TASK DESCRIPTION:
Use the prospectus supplement to answer these questions.
(a) What is the par value per share of the common stock?
(b) Approximately what aggregate gross sales price of shares has been sold under the prior equity distribution agreements?
(c) What is the date of the prior equity distribution agreements?

Filed Pursuant to Rule 424(b)(5)
Registration No. 333-277426
PROSPECTUS SUPPLEMENT
(To prospectus dated
February 27, 2024)
$700,000,000
EQUITY LIFESTYLE PROPERTIES, INC.
Common Stock
This prospectus supplement
relates to the offer and sale from time to time of shares of our common stock, $0.01 par value per share, having an aggregate offering price of up to $700,000,000 through Morgan Stanley & Co. LLC, BofA Securities, Inc., Capital One
Securities, Inc. Goldman Sachs & Co. LLC, Jefferies LLC, RBC Capital Markets, LLC, Regions Securities LLC, Truist Securities, Inc. and Wells Fargo Securities, LLC (each a sales agent and together, the sales agents).
These sales, if any, will be made pursuant to the terms of the equity distribution agreements between us and the sales agents (the equity distribution agreements). As of the date of this prospectus supplement, an aggregate gross sales
price of approximately $317.4 million of shares have been sold under certain equity distribution agreements, dated as of February 28, 2024, relating to the offering of shares of our common stock having an aggregate gross sales price of up
to $500,000,000 (the prior equity distribution agreements). In connection with entering the equity distribution agreements, we are terminating the prior equity distribution agreements.

THE DATA:

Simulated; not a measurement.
{"formula": "Ag3NSeO3", "space_group": "R3c", "property": "second-order optical susceptibility", "method": {"name": "r²SCAN perturbation theory to third order, for the electrons at low frequency with the ions held", "program": "The DFT code, with our own scripts for the figures over directions", "known_error": "In our tests on CdTe, ZnGeP₂, GaAs and ZnO, whose gaps in r²SCAN are under 1.5 eV, the largest entries were 1.2, 1.2, 1.35 and 3.2 times those measured with infrared light (ZnO's by Zu et al., arXiv:2304.14532), and a smaller entry was far rougher."}, "notes": ["The response has local fields but no excitons, and keeps r²SCAN's own gap, which is about 0.9 eV on its k-mesh, though a mesh can miss the band edges.", "d is half of χ⁽²⁾, in Voigt's notation with x along a and z along c. Symmetry, and Kleinman's at low frequency, gives the entries that aren't listed, and all change sign in the inverted crystal.", "A powder's d is Kurtz and Perry's root mean square over orientations, which ignores phase matching. The largest d is a size, without its sign.", "The remaining notes are on the crystal's structure and ground state.", "r²SCAN puts Cu's and Ag's filled d levels too high, so such a compound's gap is typically 0.8 to 1.5 eV too narrow, and can close."], "values": {"powder_d_pm_per_V": 11.6, "largest_d_with_pump_and_harmonic_polarised_alike_pm_per_V": 17.2, "light_polarised_for_that_d": "at θ = 71° from z and φ = 30° from x", "d_pm_per_V": {"d22": 14.3, "d31": -5.82, "d33": -3.08}, "refractive_indices_for_light_polarised": {"across c": 2.256, "along c": 2.28}, "miller_ratio_pm_per_V": 0.166}, "structure": {"cell": {"a": 8.462, "c": 11.555}, "sites": [["Ag", "18b", 0.0609, 0.2614, 0], ["N", "6a", 0, 0, 0.068], ["Se", "6a", 0, 0, 0.2174], ["O", "18b", 0.0733, 0.2086, 0.2726]], "relaxed_in": "r²SCAN", "starting_structure": "a measured one from the Crystallography Open Database"}, "ground_state": {"method": "r²SCAN", "program": "dft", "energy_above_hull_meV_per_atom": 327, "magnetic_order": "none"}, "notes_on_the_results": {"notes": ["Miller's ratio is the powder's d over the cube of the mean linear susceptibility. The run bounds its own numerical error at 0.02 pm/V in an entry of d."]}, "run_times": {"this_property": ["r²SCAN DFPT Raman tensors and χ⁽²⁾ with their ground state (16 atoms, 4×4×4 k-mesh, 6×6×6 k-mesh for the density and further k-points of its own for the field's response): 4.6 min on 16 vCPUs (AMD EPYC)."]}}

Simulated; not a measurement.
{"formula": "NaBeAsO4", "space_group": "I-4", "property": "electric field gradients and quadrupole couplings", "method": {"name": "r²SCAN", "program": "dft", "known_error": "In our tests on 74 crystals, 83 quadrupole couplings of various elements lay typically 10% from the measured ones, and within 25% four times in five, though small ones can be far off."}, "notes": ["The gradients are for atoms at rest. Vzz is the tensor's principal value of largest size. A coupling is the size of eQVzz/h, for the isotope's tabulated quadrupole moment Q (Stone, IAEA, INDC(NDS)-0833, 2021).", "The remaining notes are on the crystal's structure and ground state.", "The gap in r²SCAN is typically 20 to 30% too narrow, by our tests."], "values": {"sites": {"Na": {"Vzz_1e21_V_per_m2": 1.19, "asymmetry": 0.0, "isotope": "23Na", "quadrupole_coupling_size_MHz": 2.99, "highest_NQR_line_MHz": 1.49}, "Be": {"Vzz_1e21_V_per_m2": 0.078, "asymmetry": 0.0, "isotope": "9Be", "quadrupole_coupling_size_MHz": 0.099, "highest_NQR_line_MHz": 0.05}, "As": {"Vzz_1e21_V_per_m2": 0.94, "asymmetry": 0.0, "Vzz_axis": "along c", "isotope": "75As", "quadrupole_coupling_size_MHz": 7.09, "highest_NQR_line_MHz": 3.55}, "O": {"Vzz_1e21_V_per_m2": 13.0, "asymmetry": 0.09, "isotope": "17O", "quadrupole_coupling_size_MHz": 8.03, "highest_NQR_line_MHz": 2.41}}}, "structure": {"cell": {"a": 4.886, "c": 7.059}, "sites": [["Na", "2a", 0, 0, 0], ["Be", "2c", 0, 0.5, 0.25], ["As", "2b", 0, 0, 0.5], ["O", "8g", 0.1403, 0.2514, 0.3684]], "relaxed_in": "r²SCAN", "starting_structure": "a calculated one from the Alexandria database"}, "ground_state": {"method": "r²SCAN", "program": "dft", "energy_above_hull_meV_per_atom": 0, "magnetic_order": "none"}, "notes_on_the_results": {"notes": ["By Löwdin's projections, As's p orbital along the axis of Vzz holds 0.66 electrons, and the two across it 0.65 each on average. These counts move charge from anions to cations, so they compare only between sites with like neighbours, and to about 0.03 electron. In our tests an imbalance of under 0.2 electron followed the gradient poorly."]}, "run_times": {"this_property": ["r²SCAN single point with electric field gradients (7 atoms, 432 k-points): 11 s on 4 vCPUs (Intel Xeon).", "r²SCAN single point (7 atoms, 432 k-points): 12 s on 4 vCPUs (Intel Xeon).", "Together these used 92 vCPU-seconds."]}}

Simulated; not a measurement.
{"formula": "VPt12In3", "space_group": "P4/mmm", "property": "magnetocrystalline anisotropy and orbital moments", "method": {"name": "r²SCAN with spin–orbit coupling, by second variation with a local stand-in for r²SCAN's exchange–correlation kernel in the spins' response", "program": "dft", "known_error": "On 20 ferromagnetic metals in our tests, given their measured structures and orders, it had the measured easy direction for 15 and the anisotropy constant within a factor of two for 10, but another order can reverse its sign."}, "notes": ["Orbital moments are means over a site's atoms, within atomic spheres, in second variation, and positive where parallel to the atom's spin.", "The finest k-mesh has 1,600 points, with 142 empty bands and a smearing of 0.1 eV.", "The anisotropy is for 0 K, and includes the dipolar energy. We haven't tested the orbital moments against measurements.", "An element's sites are numbered as they come in the structure.", "The remaining notes are on the crystal's structure and ground state.", "r²SCAN can give a metal moments that are too large, or that the real one lacks, and can choose the wrong order."], "caution": "Some of these results are doubtful; see the notes after them.", "values": {"anisotropy_constant_MJ_per_m3": 1.2, "anisotropy_energy_meV_per_magnetic_atom": 1.9, "easy_axis": "c", "direction_is_clear_of_the_k_point_error": true, "orbital_moments_μB": {"spins along c": {"V": 0.072, "Pt1": 0.061, "Pt3": 0.008, "Pt4": 0.025, "Pt5": 0.001}, "spins along a": {"V": 0.056, "Pt1": 0.04, "Pt3": 0.005, "Pt4": 0.017, "Pt5": 0.003}}}, "structure": {"cell": {"a": 3.982, "c": 15.951}, "sites": [["V", "1a", 0, 0, 0], ["Pt", "1c", 0.5, 0.5, 0], ["Pt", "1d", 0.5, 0.5, 0.5], ["Pt", "2h", 0.5, 0.5, 0.2447], ["Pt", "4i", 0, 0.5, 0.1166], ["Pt", "4i", 0, 0.5, 0.3731], ["In", "1b", 0, 0, 0.5], ["In", "2g", 0, 0, 0.2478]], "relaxed_in": "r²SCAN", "starting_structure": "a calculated one from the Alexandria database"}, "ground_state": {"method": "r²SCAN", "program": "dft", "energy_above_hull_meV_per_atom": 0, "magnetic_order": "ferromagnetic", "kind_of_order_is_decided_in_this_method": false}, "notes_on_the_results": {"notes": ["Spin–orbit coupling is added to the collinear state by second variation. In r²SCAN the spin moments within atomic spheres are V 1.30, Pt1 −0.09, Pt3 −0.03, Pt4 −0.05 μB.", "The easy axis is c. Spins at right angles to it, along a, cost 1.89 meV per magnetic atom more, so K = 1.20 MJ/m³, to within about 0.06 from the k-points and their smearing.", "In meV per magnetic atom, the energy along a less that along c is made of +1.90 from spin–orbit coupling in second variation and −0.01 from the dipolar fields of every atom's moment (without a sample's shape). Half the change in each element's spin–orbit energy is V −0.21, Pt +1.93, In −0.01. That splits what two elements cause together equally between them, and would add up to the first part if second order were exact.", "The DFT code's own check of how the spins respond is poor here, so second variation may be far off a self-consistent result.", "The remaining notes are on the crystal's structure and ground state.", "The magnetic order is undecided, since the lowest states are too close to rank with confidence."]}, "run_times": {"this_property": ["r²SCAN single point with force-theorem magnetic anisotropy, stopped by an error, 2 runs (16 atoms, 200 k-points, spin-polarised): 2.6 min (1,600-point k-mesh for the non-self-consistent bands) and 6.1 min on 16 vCPUs.", "r²SCAN single point with force-theorem magnetic anisotropy, 2 runs (16 atoms, 200 k-points, spin-polarised): 4.0 min and 5.4 min (1,600-point k-mesh for the non-self-consistent bands) on 16 vCPUs (AMD EPYC).", "pymatgen, Ewald sums of magnetic dipoles: 1 s on 4 vCPUs (AMD EPYC).", "Together these used 4.8 vCPU-hours."]}}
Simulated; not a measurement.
{"formula": "Sc6ZnP2", "space_group": "P-62m", "property": "magnetic ground state among collinear orders", "method": {"name": "r²SCAN", "program": "dft", "known_error": "On metals with no moment on V to Ni or in an f shell in our tests, it told rightly whether a magnet has a net moment or is an antiferromagnet in 4 of 7, gave moments to 7 of 18 that have no magnetic order, and made weak magnets' moments several times too large. Its competing phases and elements may have used any of our builds. Put on one zero, their energies agreed within 0.13 meV per atom in nine of ten, but about one magnetic run in fifty ended in another state."}, "notes": ["The moments are spins alone, and a site's is that within a sphere whose radius is about 0.4 of its atom's shortest bond.", "A label such as Sc1 counts that element's sites, in the structure's order.", "The polarisation is averaged over about 0.1 eV.", "r²SCAN can give a metal moments that are too large, or that the real one lacks, and can choose the wrong order."], "caution": "Some of these results are doubtful; see the notes after them.", "values": {"magnetic_order": "ferromagnetic", "kind_of_order_is_decided_in_this_method": true, "net_moment_μB_per_formula_unit": 6.17, "magnetisation_T": 0.41, "site_moments_μB": {"Sc1": 0.64, "Sc2": 0.5}, "spin_polarisation_at_fermi_level_percent": 54, "list_of_orders": [{"order": "parallel spins", "energy_meV_per_magnetic_atom": 0}, {"order": "parallel spins (0.3 to 0.6 μB on only 5/6 of the Sc)", "energy_meV_per_magnetic_atom": 37}, {"order": "spins opposed in 2/3 of the Sc1–Sc2 pairs at 3.07 Å, 2/3 of the Sc1–Sc1 pairs at 3.75 Å, none of the Sc2–Sc2 pairs at 3.94 Å, 2/3 at 4.71 Å and 2/3 of the Sc1–Sc1 pairs at 7.20 Å (0.2 to 0.5 μB on Sc)", "energy_meV_per_magnetic_atom": 38}]}, "structure": {"cell": {"a": 7.203, "c": 3.935}, "sites": [["Sc", "3f", 0.4161, 0, 0], ["Sc", "3g", 0.7431, 0, 0.5], ["Zn", "1a", 0, 0, 0], ["P", "2d", "1/3", "2/3", 0.5]], "relaxed_in": "r²SCAN", "starting_structure": "a calculated one from the Alexandria database"}, "ground_state": {"method": "r²SCAN", "program": "dft", "energy_above_hull_meV_per_atom": 70}, "notes_on_the_results": {"notes": ["By their coarse meshes of k-points, the list's energies can be several meV off.", "This is the lowest state found from ten collinear starts. The list's distances and energies, per Sc, are from rougher runs with fewer k-points, on the structure relaxed from parallel spins. With the two compared states relaxed and with the full k-points, the best other state (spins opposed in none of the Sc1–Sc2 pairs at 3.07 Å, none of Sc2–Sc2 at 3.94 Å, 2/3 at 4.71 Å and 2/3 of Sc1–Sc1 at 7.20 Å) lies 30 meV per Sc higher. The list leaves out further states, from +44 up.", "The best other state has relaxed into a structure that differs from the ground state's by a strain of up to 3.2% and shifts of up to 0.07 Å. A start with parallel spins that is relaxed from there reaches no clearly lower form."]}}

THE ANSWER:
(a) $0.01
(b) $317.4 million
(c) February 28, 2024